Regarding the Sonnenrad, he writes that what is “true is that I retweeted a video containing what I would later come to learn was a Sonnenrad and immediately un-retweeted said video and alerted my superiors on the campaign staff when I learned what the symbol meant.”
“From there, the reporting graduated to the claim that I made the video and then to the speculation that I had also made an anti-LGBT video that had landed the campaign in hot water weeks prior. That reporting was categorically false,” Hochman said, though he is polite enough not to blame his former colleagues on that campaign for failing to correct reporting that wasn’t true.
The iconography of the campaign certainly didn’t help DeSantis, but Hochman points to other problems with the candidate and the operation, including what the videos associated with him and other such edgelord memes said about the campaign’s failure to connect with voters or even project the image of the “real” DeSantis.
“The Twitter videos that were publicly linked to my exit from the campaign were part and parcel of the increasingly extreme, and haphazard, attempts to substitute ideology for authenticity. If DeSantis could get as far to Trump’s right as possible, the thinking went, then the mystical hold Trump possessed over his voter base could be broken. This betrayed a subtle but fundamental misunderstanding of human nature — a conception of the average voter as homo ideologicus, driven by formal philosophical commitments.”
Hochman argues that “the underwhelming — at times, downright embarrassing — way DeSantis prosecuted his case teaches many lessons about what has become of the set of institutions that we used to call ‘movement conservatism’ and the increasingly apparent chasm between those institutions and the broader political forces animating the Republican Party.”
Helping to undermine the Governor’s case, Hochman admits, were DeSantis’ tics that did not translate to the scrutiny of the national stage. “There was the odd laugh; the bright-white rain boots; the ‘leg-lengthening footwear’; the nose-wiping video clip; and an endless number of weird facial expressions and awkward interactions with the public.”

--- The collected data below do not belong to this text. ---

Computed values

Formula  Space group  Theory  Result
CsKSnSeS$_{2}$  No. 12  r2SCAN+rVV10  conduction-band effective mass along b 0.54 m_0; effective mass m$_{n}$* for electrons 14° away from the c axis 0.59 m_0; m$_{e}$* at 14° from the (100) plane normal 0.97 m_0
Mg$_{2}$CrWO$_{6}$  No. 14  r2SCAN+U  effective mass m$_{n}$* for electrons 11° away from the c axis 0.77 m_0; conduction-band effective mass along b 1.1 m_0; m$_{e}$* at 11° from the (100) plane normal 2.1 m_0
Cs$_{3}$Rb$_{2}$OsO$_{6}$  No. 12  DFT (r2SCAN)  m$_{e}$* at 2° from [101] 1.3 m_0; conduction-band effective mass along b 5.9 m_0; [10−1]-direction electron mass 7.3 m_0
Cs3LiNp3S8  R-3m  r2SCAN+rVV10  effective mass of electrons in the (001) plane 31 m_0
RbLiOs2O8  C2/m  DFT (r2SCAN)  m$_{e}$* (20° from [100]) 3.5 m_0; conduction-band effective mass at 20° from the normal to the (001) plane 6.7 m_0; conduction-band effective mass along b 7.6 m_0
KBeP  No. 12  DFT (r2SCAN)  conduction-band effective mass along b 0.45 m_0; m$_{e}$* at 16° from [101] 1.5 m_0; m$_{e}$* at 24° from [10−1] 5.1 m_0
KTlAl$_{2}$Cl$_{8}$  No. 148  r2SCAN+rVV10  effective mass of electrons in the (001) plane 2.2 m_0; m$_{e}$*[001] 12 m_0
K$_{2}$Pd(NO$_{3}$)$_{4}$  No. 14  DFT (r2SCAN)  effective electron mass along a* 23 m_0; m$_{e}$*[001] 37 m_0
In$_{3}$VF$_{6}$  No. 58  r2SCAN+U  m$_{e}$*[001] 8.8 m_0
TlNiCo$_{3}$O$_{8}$  No. 12  r2SCAN+U  conduction-band effective mass along b 0.63 m_0; m$_{e}$* (3° from [100]) 0.74 m_0; conduction-band effective mass at 3° from the normal to the (001) plane 7.0 m_0
Cs$_{3}$Zn$_{2}$PaO$_{6}$  No. 164  DFT (r2SCAN)  effective mass of electrons in the (001) plane 0.95 m_0; m$_{e}$*[001] 7.0 m_0
CmSb$_{3}$O$_{9}$  No. 63  DFT (r2SCAN)  a-axis electron effective mass 0.34 m_0; m$_{e}$*[001] 0.35 m_0; conduction-band effective mass along b 0.35 m_0
Tl$_{4}$HgCl$_{4}$  No. 87  r2SCAN+rVV10  effective mass of electrons in the (001) plane 1.3 m_0; m$_{e}$*[001] 0.47 m_0
Ag$_{3}$InGa$_{2}$Se$_{6}$  No. 82  r2SCAN+rVV10  effective mass of electrons in the (001) plane 0.10 m_0; m$_{e}$*[001] 0.091 m_0
GdRhBr$_{6}$  No. 5  r2SCAN+rVV10  m$_{e}$* at 7° from [101] 0.90 m_0; conduction-band effective mass along b 3.7 m_0; m$_{e}$* at 7° from [10−1] 14 m_0
NaPb$_{2}$AcS$_{4}$  No. 139  r2SCAN+rVV10  effective mass of electrons in the (001) plane 0.14 m_0; m$_{e}$*[001] 0.85 m_0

Compounding these failures was a campaign team that seemed unable to guide its candidate to making a remotely compelling case.
“The MAGA offensive against DeSantis was a one-sided war. There was little to no attempt to stage a counteroffensive because the DeSantis team failed to grasp the terms of the battle. The way DeSantis made the case for himself had all the same flaws. His pitch to Republican voters was often described as ‘Trumpism without (Donald) Trump,’ ‘Trump without the drama,’ ‘Trump but competent,’ and so on. It would be more accurate to call it a technocrat’s Trumpism,” Hochman said.

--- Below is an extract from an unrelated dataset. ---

At the r²SCAN level, L12 Pd$_3$La (-3% biaxial strain in the (001) plane) (remark: doubtful) shows a mean density of states in a window of roughly ±0.2 eV centred on E$_F$ of 0.232 states/eV per atom.

According to PBE+D3(BJ), SnGe (space group F-43m) (remark: doubtful) has a mean density of states in a window of roughly ±0.2 eV centred on E$_F$ of 0.028 states/eV per atom.

At the BLYP level, MoHfN$_2$ (space group P$\bar{6}$m2) (+1.5% biaxial strain in the (0001) plane, other dimensions held) shows a mean density of states in a window of roughly ±0.2 eV centred on E$_F$ of 0.660 states/eV per atom and a mean magnitude of the group velocity on the Fermi surface of 2.797 10⁵ m/s.

At the TPSS level, Nb$_4$Ta$_2$C$_3$ (space group Cm) shows a mean density of states in a window of roughly ±0.2 eV centred on E$_F$ of 0.293 states/eV per atom.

“The issue set was substantively similar. The distinction was drawn along the lines of administrative ability. DeSantis would rattle off his impressive policy achievements like he was reading a grocery list — check, check, check — before concluding that we needed someone who could ‘get the job done.’ A senior staffer, in a moment of private frustration, described him to me as ‘the Home Depot candidate.’”

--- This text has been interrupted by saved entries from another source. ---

Formula, Symmetry, System, observed, Method, Mean atomic volume [Å^3/atom]
PtCu3, Pm-3m, +2.4% uniaxial strain along [001], -, r²SCAN, 12.6
Heusler HfPd2Al, "Fm-3m, no. 225", at 16 GPa, -, DFT-LDA, 14.5
Na2Au, "I4/mcm, no. 140", -, volume 25.31 Å³/atom (diffraction), r²SCAN, 24.9
antifluorite Li2Te, Fm-3m, -, volume 22.93 Å³/atom (diffraction), PBEsol+D3, 21.8
fluorite cadmium fluoride, "Fm-3m, no. 225", uniaxial strain ∥ [001]: -3%, unstrained CdF2 (Fm-3m): volume 13.03 Å³/atom (diffraction), GGA-PBEsol, 12.8
antifluorite rubidium sulfide, "Fm-3m, no. 225", at 2 GPa, Rb2S (Fm-3m) at ambient pressure: volume 37.31 Å³/atom (diffraction), PET-OMat-S (machine-learned potential), 36.2
hcp Mg, P63/mmc, +4.5% biaxial strain in the (10-10) plane, unstrained Mg (P63/mmc): volume 23.79 Å³/atom (diffraction), PET-OMAD-S (machine-learned potential), 23.8
YHg, "Pm-3m, no. 221", -, volume 24.96 Å³/atom (diffraction), LAK, 26.8
fcc Ir, Fm-3m, +3% biaxial strain in the (001) plane, unstrained Ir (Fm-3m): volume 14.15 Å³/atom (diffraction), optB86b-vdW, 14.9
1T-lithium titanium disulfide, -, -, volume 16.03 Å³/atom (diffraction), GGA-PBEsol, 15.3
AlB2-type titanium diboride, -, uniaxial strain ∥ [1-100]: +2.4%, unstrained TiB2 (P6/mmm): volume 8.55 Å³/atom (diffraction), GGA-PBE, 8.7
rock-salt BaS, Fm-3m, -0.75% biaxial strain in the (111) plane, unstrained BaS (Fm-3m): volume 32.58 Å³/atom (diffraction), GGA-PBE, 33.8
WC-type NbN, P-6m2, -, volume 10.44 Å³/atom (diffraction), GGA-PBEsol, 10.7
cubic barium fluoride, -, -, volume 19.86 Å³/atom (diffraction), GGA-PBE, 20.9
Mg3Be, "P63/mmc, no. 194", -, -, GGA-PBE, 18.6
InAl2SbAs2, "I-4m2, no. 119", -, -, r²SCAN, 26.8
RbN3 (rubidium azide), "P4/mmm, no. 123", at 4 GPa, -, r²SCAN, 17.0
Hf2Si (dihafnium silicide), "I4/mcm, no. 140", -, -, GGA-PBE, 18.7
TiNb3H8, Pm-3m, -, -, PET-OMAD-S (machine-learned potential), 7.5
wurtzite CdSe, P63mc, at 1 GPa, CdSe (P63mc) at ambient pressure: volume 28.05 Å³/atom (diffraction), DFT-LDA, 27.1
B2 ZrRu, "Pm-3m, no. 221", -, volume 17.21 Å³/atom (diffraction), GGA-PBEsol, 16.9
TaWMo, "P3m1, no. 156", -, -, r²SCAN, 16.4
rocksalt lanthanum monotelluride, "Fm-3m, no. 225", at 1.5 GPa, LaTe (Fm-3m) at ambient pressure: volume 33.22 Å³/atom (diffraction), GGA-PBE, 33.2
SrMg2N2, P-3m1, -, -, MS2, 14.3
B2 RuAl, Pm-3m, -, volume 13.39 Å³/atom (diffraction), GGA-PBEsol, 13.2
B11 TiAg, P4/nmm, -, TiAg (P4/mmm): volume 17.17 Å³/atom (diffraction), PET-OMAD-S (machine-learned potential), 16.5
NaCl-type barium selenide, -, uniaxial strain ∥ [111]: -1%, unstrained BaSe (Fm-3m): volume 35.94 Å³/atom (diffraction), PET-OMat-S (machine-learned potential), 37.2
rock-salt AgCl, Fm-3m, at 6 GPa, AgCl (Fm-3m) at ambient pressure: volume 21.33 Å³/atom (diffraction), PBE+D3(BJ), 19.2
B2 PdIn, -, -, -, PET-OMAD-S (machine-learned potential), 17.1
hexagonal lanthanum chloride, -, -3% equibiaxial strain in (0001), -, GGA-PBEsol, 24.9
zinc-blende ZnS, F-43m, +0.5% uniaxial strain along [111], unstrained ZnS (F-43m): volume 19.09 Å³/atom (diffraction), PET-MAD-S 1.6 (machine-learned potential), 19.6
ZrAg2Zn, Fm-3m, -, -, GGA-PBEsol, 17.2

Hochman notes that he had one interaction with DeSantis that wasn’t stilted in March 2023, when he was in his “first week as a speechwriter on the Florida governor’s as-of-then unannounced presidential campaign.”
“I suggested he talk about trade policy in an upcoming New Hampshire speech. He laughed — a real laugh, revealing a brief, transitory glimpse of a man with an actual sense of humor — at a joke I made about fundraising emails. I thanked him for the opportunity, shook his hand, and walked out of the office and back to my desk.”
Will other DeSantis alums offer their own campaign confessionals? And will Hochman’s former colleagues offer their own takes on the man they all thought would be President roughly a year ago?